Go to the line below containing "1. CsFeS2O8 in" and print exactly from there through the line containing "According to DFT-r2SCAN, Hg4Zn6SeSTe8", both included. Print nothing else.

(Data for review begins)

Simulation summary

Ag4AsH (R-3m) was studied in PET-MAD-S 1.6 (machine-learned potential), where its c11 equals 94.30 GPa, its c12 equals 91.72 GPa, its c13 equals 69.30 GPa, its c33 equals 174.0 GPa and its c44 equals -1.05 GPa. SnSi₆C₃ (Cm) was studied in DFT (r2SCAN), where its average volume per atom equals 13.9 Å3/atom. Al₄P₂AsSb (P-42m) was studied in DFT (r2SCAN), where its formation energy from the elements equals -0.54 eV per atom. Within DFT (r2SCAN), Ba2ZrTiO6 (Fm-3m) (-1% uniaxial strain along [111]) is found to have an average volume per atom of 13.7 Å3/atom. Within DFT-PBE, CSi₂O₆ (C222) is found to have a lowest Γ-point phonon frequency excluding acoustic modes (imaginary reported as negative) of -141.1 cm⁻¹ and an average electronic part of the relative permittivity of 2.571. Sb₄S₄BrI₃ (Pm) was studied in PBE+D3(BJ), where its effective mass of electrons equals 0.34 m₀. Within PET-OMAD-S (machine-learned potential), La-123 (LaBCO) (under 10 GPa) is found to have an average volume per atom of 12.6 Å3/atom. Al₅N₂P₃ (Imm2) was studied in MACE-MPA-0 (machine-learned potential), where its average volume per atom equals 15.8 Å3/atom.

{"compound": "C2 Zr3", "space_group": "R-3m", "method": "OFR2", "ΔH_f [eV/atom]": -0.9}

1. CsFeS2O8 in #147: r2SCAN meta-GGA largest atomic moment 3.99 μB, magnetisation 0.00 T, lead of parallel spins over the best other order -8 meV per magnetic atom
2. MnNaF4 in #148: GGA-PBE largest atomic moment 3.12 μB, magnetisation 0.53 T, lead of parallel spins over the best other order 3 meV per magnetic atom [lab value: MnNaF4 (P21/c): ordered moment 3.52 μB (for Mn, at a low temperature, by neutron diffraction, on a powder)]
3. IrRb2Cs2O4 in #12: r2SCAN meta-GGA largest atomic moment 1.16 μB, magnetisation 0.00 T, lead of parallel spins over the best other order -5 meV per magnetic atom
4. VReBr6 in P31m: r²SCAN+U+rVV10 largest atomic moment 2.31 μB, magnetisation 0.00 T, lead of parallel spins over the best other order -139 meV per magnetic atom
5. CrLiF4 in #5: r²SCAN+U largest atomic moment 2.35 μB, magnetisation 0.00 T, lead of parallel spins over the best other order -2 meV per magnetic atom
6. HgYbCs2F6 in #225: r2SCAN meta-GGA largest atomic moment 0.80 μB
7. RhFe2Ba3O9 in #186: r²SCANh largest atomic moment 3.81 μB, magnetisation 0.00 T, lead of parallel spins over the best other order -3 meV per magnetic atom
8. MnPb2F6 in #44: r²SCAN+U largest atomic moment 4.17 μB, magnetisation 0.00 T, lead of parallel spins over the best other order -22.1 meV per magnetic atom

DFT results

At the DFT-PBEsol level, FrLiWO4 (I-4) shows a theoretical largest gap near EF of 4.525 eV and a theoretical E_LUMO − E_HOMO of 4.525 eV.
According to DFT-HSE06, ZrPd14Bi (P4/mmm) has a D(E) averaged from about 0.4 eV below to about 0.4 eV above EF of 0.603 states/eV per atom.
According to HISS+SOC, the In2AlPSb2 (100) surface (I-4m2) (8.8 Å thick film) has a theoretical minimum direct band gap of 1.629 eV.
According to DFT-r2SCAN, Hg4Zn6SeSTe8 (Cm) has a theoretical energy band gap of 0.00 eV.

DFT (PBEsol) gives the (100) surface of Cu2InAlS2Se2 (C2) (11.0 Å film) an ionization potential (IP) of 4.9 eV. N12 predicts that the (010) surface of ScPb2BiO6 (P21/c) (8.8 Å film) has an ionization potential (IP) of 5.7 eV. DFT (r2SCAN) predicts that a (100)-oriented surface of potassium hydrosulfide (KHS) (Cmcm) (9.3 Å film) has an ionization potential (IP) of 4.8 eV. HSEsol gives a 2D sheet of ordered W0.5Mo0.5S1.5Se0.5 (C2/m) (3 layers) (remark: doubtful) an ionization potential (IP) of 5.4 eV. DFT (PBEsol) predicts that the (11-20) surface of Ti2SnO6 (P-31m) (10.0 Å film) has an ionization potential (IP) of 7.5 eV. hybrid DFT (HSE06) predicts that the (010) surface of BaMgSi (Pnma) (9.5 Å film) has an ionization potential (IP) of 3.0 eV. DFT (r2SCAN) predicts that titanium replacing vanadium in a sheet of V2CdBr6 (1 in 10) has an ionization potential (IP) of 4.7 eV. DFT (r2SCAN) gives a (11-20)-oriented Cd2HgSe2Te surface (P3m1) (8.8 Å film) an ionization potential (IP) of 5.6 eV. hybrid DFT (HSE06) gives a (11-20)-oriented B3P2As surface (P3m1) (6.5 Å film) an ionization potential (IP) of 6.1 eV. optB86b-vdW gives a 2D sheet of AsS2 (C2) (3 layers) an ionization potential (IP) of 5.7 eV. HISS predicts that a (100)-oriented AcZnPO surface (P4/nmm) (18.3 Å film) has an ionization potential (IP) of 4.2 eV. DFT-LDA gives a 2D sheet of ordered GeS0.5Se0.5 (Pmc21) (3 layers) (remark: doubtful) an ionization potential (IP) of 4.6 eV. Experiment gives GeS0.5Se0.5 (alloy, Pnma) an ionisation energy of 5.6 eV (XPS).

(Data for review ends)

Output of the exercise =
1. CsFeS2O8 in #147: r2SCAN meta-GGA largest atomic moment 3.99 μB, magnetisation 0.00 T, lead of parallel spins over the best other order -8 meV per magnetic atom
2. MnNaF4 in #148: GGA-PBE largest atomic moment 3.12 μB, magnetisation 0.53 T, lead of parallel spins over the best other order 3 meV per magnetic atom [lab value: MnNaF4 (P21/c): ordered moment 3.52 μB (for Mn, at a low temperature, by neutron diffraction, on a powder)]
3. IrRb2Cs2O4 in #12: r2SCAN meta-GGA largest atomic moment 1.16 μB, magnetisation 0.00 T, lead of parallel spins over the best other order -5 meV per magnetic atom
4. VReBr6 in P31m: r²SCAN+U+rVV10 largest atomic moment 2.31 μB, magnetisation 0.00 T, lead of parallel spins over the best other order -139 meV per magnetic atom
5. CrLiF4 in #5: r²SCAN+U largest atomic moment 2.35 μB, magnetisation 0.00 T, lead of parallel spins over the best other order -2 meV per magnetic atom
6. HgYbCs2F6 in #225: r2SCAN meta-GGA largest atomic moment 0.80 μB
7. RhFe2Ba3O9 in #186: r²SCANh largest atomic moment 3.81 μB, magnetisation 0.00 T, lead of parallel spins over the best other order -3 meV per magnetic atom
8. MnPb2F6 in #44: r²SCAN+U largest atomic moment 4.17 μB, magnetisation 0.00 T, lead of parallel spins over the best other order -22.1 meV per magnetic atom

DFT results

At the DFT-PBEsol level, FrLiWO4 (I-4) shows a theoretical largest gap near EF of 4.525 eV and a theoretical E_LUMO − E_HOMO of 4.525 eV.
According to DFT-HSE06, ZrPd14Bi (P4/mmm) has a D(E) averaged from about 0.4 eV below to about 0.4 eV above EF of 0.603 states/eV per atom.
According to HISS+SOC, the In2AlPSb2 (100) surface (I-4m2) (8.8 Å thick film) has a theoretical minimum direct band gap of 1.629 eV.
According to DFT-r2SCAN, Hg4Zn6SeSTe8 (Cm) has a theoretical energy band gap of 0.00 eV.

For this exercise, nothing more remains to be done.